THE KINGDOM OF COPPER

by S.A. Chakraborty

Pub Date: Jan. 22nd, 2019
ISBN: 978-0-06-267813-3
Publisher: Harper Voyager

The second installment of Chakraborty’s stunningly rendered Middle Eastern fantasy trilogy (The City of Brass, 2017), which can absolutely be read independently of the first book.

The setting is Daevabad, a legendary Eastern city protected by impervious magical brass walls and ruled by King Ghassan, whose Geziri ancestors overthrew the Daevas and captured Suleiman’s seal, which tempers magic. To this bubbling pot of tensions, the powerful djinn warrior Dara conveyed young Daeva healer Nahri; in the process they developed feelings for one another. Five years later, Nahri has much to ponder.
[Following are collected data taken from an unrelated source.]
{"formula": "amorphous In-Ga-Zn oxide (In:Ga:Zn = 1:2:1)", "case": "In atom (bonded to 5 O and 1 H; to 6 O without the defect; 2.02 Å from the defect) at an O vacancy holding one H (charge +1; as H on metal; the missing O was bonded to 1 In, 2 Ga and 1 Zn; nearest metals Ga at 1.8 Å, In at 2.0 Å, Ga at 2.5 Å, Zn at 2.6 Å and Ga at 3.7 Å)", "xc": "DFT-r2SCAN", "remark": "not checked against measurements; a learned potential made the glass; without the cell's charged background, about 0.2 eV higher per unit of positive charge; with the core hole its sign may differ", "initial-state In 1s core-level binding energy shift relative to the In average in the defect-free film [eV]": 0.31, "initial-state In 1s core-level shift (CLS) from the same atom's binding energy in the pristine structure [eV]": 0.57}
{"formula": "bis(1-dimethylamino-2-propoxo)nickel adsorbed on hydroxylated α-Al2O3(0001), with 15.3 bridging OH per nm²", "case": "coverage 0.73 per nm², intact", "xc": "r2SCAN+rVV10", "remark": "not checked against measurements", "Ead (negative values indicate attraction to the surface) [eV]": -1.35}
{"formula": "Al₇BN₈", "sg": "No. 8", "case": "Asᵢ center, ordered phase of the alloy", "xc": "DD-RSH-CAM", "nearest-neighbour As–N distance, charge state +3 [angstrom]": 1.80, "nearest-neighbour As–N distance, charge state +2 [angstrom]": 1.87, "nearest-neighbour As–N distance, charge state +1 [angstrom]": 1.91, "nearest-neighbour As–B distance, charge state 0 [angstrom]": 1.90, "nearest-neighbour As–B distance, charge state -1 [angstrom]": 1.90, "nearest-neighbour As–B distance, charge state -2 [angstrom]": 1.87}
{"formula": "interstitial O in a stack of monoclinic HfO2(010) between W(110) electrodes with 5.6 more O per nm²", "case": "1.3 Å from the terminating plane of the electrode at interface 2, density per area 9.4×10¹³ cm⁻²", "xc": "DFT-PBEsol", "remark": "one site in one model; not checked against measurements", "formation energy with EF at the electrode Fermi level, relative to O₂ molecules [eV]": -3.77}
{"formula": "a-SiBCN containing 8 at.% H (Si₂₈B₂₄N₅₄C₈H₁₀ cell)", "case": "reaction Si-C + HF → Si-F + H-C of one molecule with one Si-C bond, scissile bond of 1.9 Å chosen to give a low-energy transition structure, attacked Si center bearing 3 N and 1 C, departing C bearing 2 B and 2 Si, angled 91°, 109° and 118° from that bond", "xc": "PBE0-D3(BJ) on r2SCAN+rVV10 geometries", "remark": "the glass is a bond-switching model; this glass's gap and easiest reactions may be those of defects", "computed zone-center band gap of the bare supercell before adding the molecule [eV]": 4.30}
{"formula": "gas-phase reaction PEt → P + Et", "xc": "a collision-limit estimate on CCSD(T)//PBE0-D3(BJ)", "remark": "not checked against measurements", "upper-limit estimate of log10(k∞ / s⁻¹) at T = 200 °C": -10.1, "upper-limit estimate of log10(k∞ / s⁻¹) at T = 300 °C": -5.4, "upper-limit estimate of log10(k∞ / s⁻¹) at T = 400 °C": -2.1}
{"formula": "stepped Si(001)-2x1:H surface, SB steps, no rebonding at the edge", "case": "reaction Si3H8(g) + H* → Si2H5* + SiH4(g) (exchange with a surface group; the molecule's Si atom gives one of its own H atoms to the leaving group, and takes the surface's) at a surface Si atom at a step's edge, cell cross-section 4.73 nm² parallel to the surface", "xc": "r2SCAN+rVV10", "minimum possible magnitude of the imaginary frequency at the saddle point [1/cm]": 88}
{"formula": "homogeneous gas reaction in which YCl₃ and AlH₃ swap ligands to yield YHCl₂ and AlH₂Cl", "xc": "PW6B95-D3(BJ)//ωB97X-D3(BJ)", "remark": "not checked against measurements", "reaction enthalpy ΔHr (298 K) [kJ/mol]": 69.8}
{"formula": "amorphous Si₃N₄, surface groups: 4.3 NH₂/nm² + 4.3 NH/nm²", "case": "reaction N-H* + WF6 → N-WF5* + HF at a full inhibitor layer of acetylacetone (enol) (bound by Hacac + NH2* → C5H7O2* + NH3; 3.4 per nm²), less one molecule per cell,, surface cell area 1.16 nm², p = 10 Pa", "xc": "transition-state theory on optB88-vdW//r2SCAN+rVV10", "remark": "not checked against measurements; from a constrained structure, not a true saddle; its edge-sharing tetrahedra may be unusually reactive; one patch of a glass that a learned potential made; the slab has a lower form; with estimated vibrations", "Arrhenius parameter Ea for the rate constant from the adsorbed state at 400 °C [eV]": 1.53, "log10 of the forward rate constant from the adsorbed state (s⁻¹) at 400 °C": 1.2, "log10(k_rev/s⁻¹) at 400 °C": 12.9, "log10 of the probability of reaction per gas-surface collision at 400 °C": -10.9}
{"formula": "amorphous oxide of Ga and Zn in the atomic ratio 1:2", "case": "Ga atom (bonded to 4 O; 3.27 Å from the defect) at interstitial H (charge -1; as H on metal; nearest metals Zn at 1.6 Å, Zn at 1.8 Å, Ga at 2.8 Å, Ga at 2.9 Å and Ga at 3.1 Å)", "xc": "DFT-r2SCAN", "remark": "such values missed their lab check; a learned potential made the glass; usually not the lowest form at this charge", "C_Q(⁷¹Ga) [MHz]": 6.7, "asymmetry parameter of the nuclear quadrupole interaction": 0.81}
{"formula": "gas-phase dissociative electron attachment e⁻ + SiF2(SMe) → SiF2 + SMe⁻", "xc": "PBE0-D3(BJ)//ωB97X-D3(BJ)", "remark": "not checked against measurements", "thermochemical threshold at 0 K [eV]": 0.11}
{"formula": "clean (110)-oriented RuAl surface", "case": "Cl atom (bonded to Si; one of 2 alike) of intact adsorbed SiCl4, surface coverage 1.00 nm⁻²", "xc": "r2SCAN on r2SCAN+rVV10 geometries", "remark": "at best metastable, as a reacted form is lower", "atoms-in-molecules (AIM) charge on Cl in the ground state [e]": -0.72}
{"formula": "EtCpH adsorbed on Al/Ir-terminated IrAl(110)", "case": "EtCpH: 1-ethylcyclopentadiene", "xc": "detailed balance with unit sticking on optB88-vdW//rev-vdW-DF2", "remark": "the same calculation in rev-vdW-DF2 missed its lab check on binding energies", "desorption rate constant at 200 °C, log10(k/s⁻¹)": -0.5, "desorption rate constant at 300 °C, log10(k/s⁻¹)": 2.9, "desorption rate constant at 400 °C, log10(k/s⁻¹)": 5.3}
{"formula": "gas-phase reaction CrCp2 + NH3 → CrCp(NH2) + CpH", "xc": "ωB97M-V//PBE0-D3(BJ)", "remark": "not checked against measurements; unsure, as CCSD(T) disagrees; a ground state's spin is unsure; the products need a change of spin; the barrier from the reactants' complex may be much higher", "ΔH‡ (298 K), one step, relative to separated reactants [kJ/mol]": 180.1, "GTS − ΣG(separated reactants) at 298 K and 1 bar, one step [kJ/mol]": 227, "GTS − ΣG(separated reactants) at 500 K and 1 bar, one step [kJ/mol]": 258, "GTS − ΣG(separated reactants) at 700 K and 1 bar, one step [kJ/mol]": 288}
{"formula": "amorphous mixed oxide of indium, gallium and zinc in the atomic proportions 3:1:2", "case": "O atom (bonded to 1 In, 1 Ga and 2 Zn; 3.25 Å from the defect) at interstitial H (charge +1; as a hydroxyl; nearest metals Zn at 2.3 Å, Zn at 2.3 Å, In at 2.6 Å, In at 2.9 Å and In at 3.0 Å)", "xc": "DFT-r2SCAN", "remark": "not checked against measurements; a learned potential made the glass; without the cell's charged background, about 0.2 eV higher per unit of positive charge; with the core hole its sign may differ", "initial-state O 1s core-level binding energy shift relative to the O average in the defect-free film [eV]": 0.69, "initial-state O 1s core-level shift (CLS) from the same atom's binding energy in the pristine structure [eV]": 0.19}
{"formula": "the gas-phase dissociative electron attachment e⁻ + RhCl2(NH2) → RhCl2 + NH2⁻", "xc": "CCSD(T)//ωB97X-D3(BJ)", "remark": "not checked against measurements; some of this molecule's thresholds have a large triples correction; a ground state's spin is unsure", "thermochemical threshold at 0 K [eV]": 1.60}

During the tumultuous events with which the previous book culminated, Ghassan’s younger son, Ali, whom Nahri considered a friend, killed Dara and defied his father, an act for which he was exiled—a euphemism for "condemned to death." Ghassan forced Nahri to marry Ali’s elder brother, Muntadhir; the union is childless thanks to potions Nahri secretly consumes, yet, oddly despite those five years of marriage, the couple seem to know very little about each other. She chafes under the restrictions imposed by the increasingly cruel and arbitrary Ghassan, who’s threatened to slaughter the city’s Daevas unless she cooperates. So she doesn’t know that Ali, with his djinn’s ability to survive in the desert and magic conferred by the fearsome water-spirits known as the marid, still lives, nor that Dara has been summoned back to life and now is embroiled in a conspiracy to overthrow the Geziri and reclaim the city for the Daeva. Against the city’s richly immersive backdrop of suppressed and often contentious racial, familial, magical, and religious alliances and divides—although Chakraborty tends to forget how bewildering these can be, even with the helpful glossary—the conflicts, ambitions, schemes, and treacheries build powerfully toward what’s rapidly becoming the author’s trademark: a truly shattering conclusion.

As good or better than its predecessor: promise impressively fulfilled.